TASK OBJECTIVE –
In the records below, find the line with "O 5.178 0.845 25.145" and the line with "Al 0.451 0.739 25.511"; return exactly those lines and every line between them.

----- EXTRACTED MATERIAL -----

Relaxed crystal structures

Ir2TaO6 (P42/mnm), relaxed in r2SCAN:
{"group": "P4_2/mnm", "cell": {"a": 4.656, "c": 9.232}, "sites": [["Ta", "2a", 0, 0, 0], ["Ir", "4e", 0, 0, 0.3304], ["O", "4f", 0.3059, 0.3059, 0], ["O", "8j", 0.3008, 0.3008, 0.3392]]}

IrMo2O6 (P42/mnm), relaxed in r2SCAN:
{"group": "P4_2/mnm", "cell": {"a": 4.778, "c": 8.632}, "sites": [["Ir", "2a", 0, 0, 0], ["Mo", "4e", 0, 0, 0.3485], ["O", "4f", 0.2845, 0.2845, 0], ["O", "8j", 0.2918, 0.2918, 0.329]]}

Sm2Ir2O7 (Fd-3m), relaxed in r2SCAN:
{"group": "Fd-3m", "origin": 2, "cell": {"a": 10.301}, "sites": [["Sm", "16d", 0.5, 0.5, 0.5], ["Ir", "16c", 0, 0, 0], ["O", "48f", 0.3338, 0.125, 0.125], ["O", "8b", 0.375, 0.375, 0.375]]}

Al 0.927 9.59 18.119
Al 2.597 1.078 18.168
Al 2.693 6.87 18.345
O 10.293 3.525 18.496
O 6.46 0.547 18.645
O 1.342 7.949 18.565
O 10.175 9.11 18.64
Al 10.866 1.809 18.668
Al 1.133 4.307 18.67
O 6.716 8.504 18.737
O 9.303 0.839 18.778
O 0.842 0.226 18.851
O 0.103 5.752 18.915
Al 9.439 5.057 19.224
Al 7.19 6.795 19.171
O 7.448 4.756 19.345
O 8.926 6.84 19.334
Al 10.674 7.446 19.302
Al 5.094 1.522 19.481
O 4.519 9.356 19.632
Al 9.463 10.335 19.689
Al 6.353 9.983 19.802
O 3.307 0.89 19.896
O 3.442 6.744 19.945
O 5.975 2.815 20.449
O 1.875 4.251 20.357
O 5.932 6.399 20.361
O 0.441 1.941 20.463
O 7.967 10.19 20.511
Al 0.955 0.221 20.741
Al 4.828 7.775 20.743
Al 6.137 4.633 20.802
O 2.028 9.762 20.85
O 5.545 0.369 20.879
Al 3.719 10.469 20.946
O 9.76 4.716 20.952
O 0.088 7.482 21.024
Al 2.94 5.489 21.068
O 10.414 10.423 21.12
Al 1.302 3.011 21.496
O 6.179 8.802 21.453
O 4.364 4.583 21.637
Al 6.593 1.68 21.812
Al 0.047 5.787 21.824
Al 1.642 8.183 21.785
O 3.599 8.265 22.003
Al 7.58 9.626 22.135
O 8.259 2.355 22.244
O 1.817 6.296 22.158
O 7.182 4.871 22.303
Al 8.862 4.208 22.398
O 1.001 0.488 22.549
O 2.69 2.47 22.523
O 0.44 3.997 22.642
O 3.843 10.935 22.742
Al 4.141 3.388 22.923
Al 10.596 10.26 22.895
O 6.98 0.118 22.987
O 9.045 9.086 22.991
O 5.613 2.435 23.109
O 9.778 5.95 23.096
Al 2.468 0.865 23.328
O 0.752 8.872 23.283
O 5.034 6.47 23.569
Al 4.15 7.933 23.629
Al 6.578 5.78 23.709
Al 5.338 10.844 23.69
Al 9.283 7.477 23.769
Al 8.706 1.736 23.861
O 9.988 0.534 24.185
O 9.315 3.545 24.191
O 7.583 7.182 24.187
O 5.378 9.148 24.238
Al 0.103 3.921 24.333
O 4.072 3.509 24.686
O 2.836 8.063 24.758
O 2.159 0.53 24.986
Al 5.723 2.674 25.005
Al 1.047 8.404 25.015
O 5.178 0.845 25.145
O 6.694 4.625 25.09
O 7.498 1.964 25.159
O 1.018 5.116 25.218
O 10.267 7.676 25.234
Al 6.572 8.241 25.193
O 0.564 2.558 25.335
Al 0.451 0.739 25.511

-----
----- EXTRACTED MATERIAL -----

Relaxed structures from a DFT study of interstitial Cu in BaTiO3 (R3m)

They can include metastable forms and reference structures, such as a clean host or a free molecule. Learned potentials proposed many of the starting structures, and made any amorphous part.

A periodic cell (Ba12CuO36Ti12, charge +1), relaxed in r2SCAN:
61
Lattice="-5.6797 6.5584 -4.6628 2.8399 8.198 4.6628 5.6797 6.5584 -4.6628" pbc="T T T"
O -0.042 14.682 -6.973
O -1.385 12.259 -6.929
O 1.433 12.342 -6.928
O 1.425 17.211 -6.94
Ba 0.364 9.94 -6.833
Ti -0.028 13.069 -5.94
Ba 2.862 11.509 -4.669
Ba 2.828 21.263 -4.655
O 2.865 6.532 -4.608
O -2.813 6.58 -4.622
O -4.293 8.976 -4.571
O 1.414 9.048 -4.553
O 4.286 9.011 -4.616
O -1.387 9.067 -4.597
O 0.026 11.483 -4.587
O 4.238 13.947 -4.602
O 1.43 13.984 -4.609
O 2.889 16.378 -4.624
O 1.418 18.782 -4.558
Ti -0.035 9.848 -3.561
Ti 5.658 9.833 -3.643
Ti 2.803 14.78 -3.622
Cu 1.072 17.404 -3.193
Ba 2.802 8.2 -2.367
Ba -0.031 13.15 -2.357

-----

EXERCISE ANSWER –
O 5.178 0.845 25.145
O 6.694 4.625 25.09
O 7.498 1.964 25.159
O 1.018 5.116 25.218
O 10.267 7.676 25.234
Al 6.572 8.241 25.193
O 0.564 2.558 25.335
Al 0.451 0.739 25.511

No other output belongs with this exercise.